I didn't expect to wake up this morning feeling the way I do. I'm so freakin' sad today. Last night, I just had a moment of harsh realization that my mom is just not coming back. Of course, intellectually, I've known this for a long time. And, I've had moments like this before, but it's been awhile. I thought I was done with the "kicks in the gut" that she is gone. For a minute, I had this memory of her wash over me that was so real, and it just took my breath away. It was so painful and wonderful at the same time. I remembered what it was like to put my fingers through her silky, thin, soft hair.. the way her hands felt when I held them.. the texture of the skin on her cheek when I kissed it.. her dimples, and that laugh that was bigger than life. As most everyone knows, I have a horrible memory.. I forget stuff all the time. And, I'm just sitting here sobbing that, by the grace of God, two years later I can still remember her so vividly. I don't want to forget her little details. I don't want to forget that as small as I am, that when I put my arms around her, she was even tinier and more delicate. I felt like I could protect her from so many things. I don't want to forget her voice, the way she looked at my boy and the way it felt to lay beside her on her bed when I felt like my world was crashing down around me.

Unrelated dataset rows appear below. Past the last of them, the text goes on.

Simulation summary

We ran r2SCAN + defect scattering theory on PtAl (No. 198) (remark: not checked against measurements; this defect holds the excess only above a site fraction of about 3e-06 at 400 °C; only the initial slope, as a whole at.% may add far less; may not be converged with the cell's size) and found that its residual resistivity per at.% excess Al in the dilute limit, with Al_Pt antisite defects is 53.9 μΩ cm.

When Pt2Al3 (No. 164) is calculated with r2SCAN + defect scattering theory (remark: not checked against measurements; this defect holds the excess only below a site fraction of about 4e-10 at 400 °C), the residual resistivity per at.% excess Al (dilute limit, Al interstitials as the compensating defect) is 11.6 μΩ cm.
Computed values

Compound	Symmetry	System	Functional	Remark	Volume per atom [A^3/atom]	experimental value
CoNi3Si4	R3	-	r2SCAN	-	11	-
Mg5TaO6	C2/m	-	PBEsol	doubtful: a missing or small moment may come from starting with too little spin, or none	10	-
Ca3SiO	Imma, No. 74	+0.5% axial strain in the [010] direction	PBEsol	-	20	unstrained Ca3SiO (Pnma): volume 20.98 Å³/atom (diffraction)
MoPt3	Pm-3m, No. 221	-	PBEsol	-	15	-
CTe2	P42/mnm, No. 136	-	rVV10	-	35	-
TlZnSbBr6	P312, No. 149	-	HSE06	-	36	-
Ba4Pt	Pm-3m, No. 221	-0.75% (001) biaxial strain	r²SCAN+rVV10	-	50	-
CuSn2Sb3	Cm, No. 8	-1% (001) biaxial strain	PBEsol	-	31	-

Calculations on B2 W0.5Mo0.5 (space group Pm-3m, cubic) (started as CsCl type) with AM05 yield a mean atomic volume of 15.5 Å³ per atom.
Calculations on epsilon-Ag3Sn (space group Pmmn) (+0.8% biaxial strain in the (010) plane) with PBE yield a longest center-to-vertex distance in the Ag coordination polyhedron of 3.090 Å and an ε⊥ (normal to the (010) plane) of -0.725 %.
Calculations on an atomically thin sheet of ordered In2S0.5Se2.5 with PBEsol yield a calculated electronic band gap of 0.40 eV.
With PBEsol, we obtain for Te (space group P4/mmm, tetragonal) a B0 of 60 GPa. As measured, Te (P3121) has a bulk modulus of 24 GPa.
With r2SCAN, we obtain for CuPt (space group P4/mmm, tetragonal) (+1.5% shear strain between [100] and [001]) a density of states within about 0.2 eV of the Fermi energy of 0.823 states/eV per atom, a strain energy of 0.859 meV atom⁻¹ and a shear component of the stress tensor of 1.382 GPa.
With PBEsol, we obtain for YCd3 (space group Fm-3m, cubic) (at 4 GPa) (remark: without LO-TO splitting) a highest Γ-point phonon frequency of 177 cm-1.
Calculations on bcc Fe (space group Im-3m, cubic) (+2% biaxial strain in the (001) plane) with LDA yield a density of states within about 0.2 eV of the Fermi energy of 0.981 states/eV per atom, a ⟨vF⟩ of 4.088 10⁵ m/s, a near-EF spin polarization of 42.56 %, a highest spin magnetic moment among all atomic sites of 2.091 μ_B, a strain energy of 8.863 meV atom⁻¹ and a mean in-plane stress (negative in compression) of 6.724 GPa. In experiments on unstrained Fe (Im-3m), the ordered moment is 2.2 μB (for Fe, neutron scattering).
Calculations on Al6N5Sb (space group P3m1, trigonal) with PET-MAD-S 1.6 (machine-learned potential) yield a mean atomic volume of 13.0 Å³ per atom.
Calculations on CuGe3Se3Te (space group P4/mmm) with PBEsol yield a calculated density of 6.398 g/cm^3, an average nearest-neighbor distance of 2.721 Å, a unit-cell edge length a of 5.551 Å, a unit-cell parameter c of 5.442 Å and an average Cu-site bond length (6 nearest neighbors) of 2.757 Å.
Calculations on AgTe3 (space group Im-3m, cubic) (+1.5% uniaxial strain along [111]) with PBE (remark: doubtful) yield a density of states within about 0.2 eV of the Fermi energy of 0.417 states/eV per atom and a ⟨vF⟩ of 8.059 10⁵ m/s.
Calculations on Na3AgO (space group Pm-3m, cubic) (-1.6% biaxial strain in the (001) plane) with PBEsol yield a mean atomic volume of 19.1 Å³ per atom.
Calculations on Heusler MnNi2Sn (space group Fm-3m) with PBEsol yield a unit-cell edge length a of 5.962 Å, a calculated density of 9.121 g/cm^3, an average nearest-neighbor distance of 2.582 Å, a shortest Mn–X distance (X in the first shell) of 2.582 Å and a longest center-to-vertex distance in the Mn coordination polyhedron of 2.582 Å. As measured, MnNi2Sn (Fm-3m) has a = 6.048 Å (L2_1 (Heusler)).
DFT results

compound & space group & functional & result \\
\hline
Na-doped CuI (10^18 cm⁻³) grown at 250 °C with an anion share of 0.9 & - & HSE (33% exact exchange) with PBEsol spin-orbit shift & acceptor ionisation energy 0.150 eV \\
rhombohedral B2CaO6Ti & R-3 & r2SCAN & high-frequency dielectric constant ε_∞ (r2SCAN) 3.80 \\
rhombohedral Cd3Cl10Hg2 & R-3m & r2SCAN+rVV10 & mass density 3.79 g/cm^3; energy of cohesion 2.32 eV atom⁻¹ \\
Ni2OsIr2 & C2/m & r2SCAN & mass density 18.02 g/cm^3; energy of cohesion 6.29 eV atom⁻¹; Fermi-level density of states 0.93 per eV per atom \\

Can I just say that I want her to know the man I marry? That I want her to see my babies grow up? Can I just say that I just wasn't done having a mom? I wasn't done with my mom. And I'm just sad.. and I miss her. I'm just havin' a day.


Advice for the Day: If you have a mom, you should totally hug her today.. or at least call her and tell her that you love her.

1 comment:

Leslie said...

Sarah, I hate this for you. With my whole being. I just want you to have your mom back too. I hope you know that there are friends and family out there still praying about that loss. We love you guys!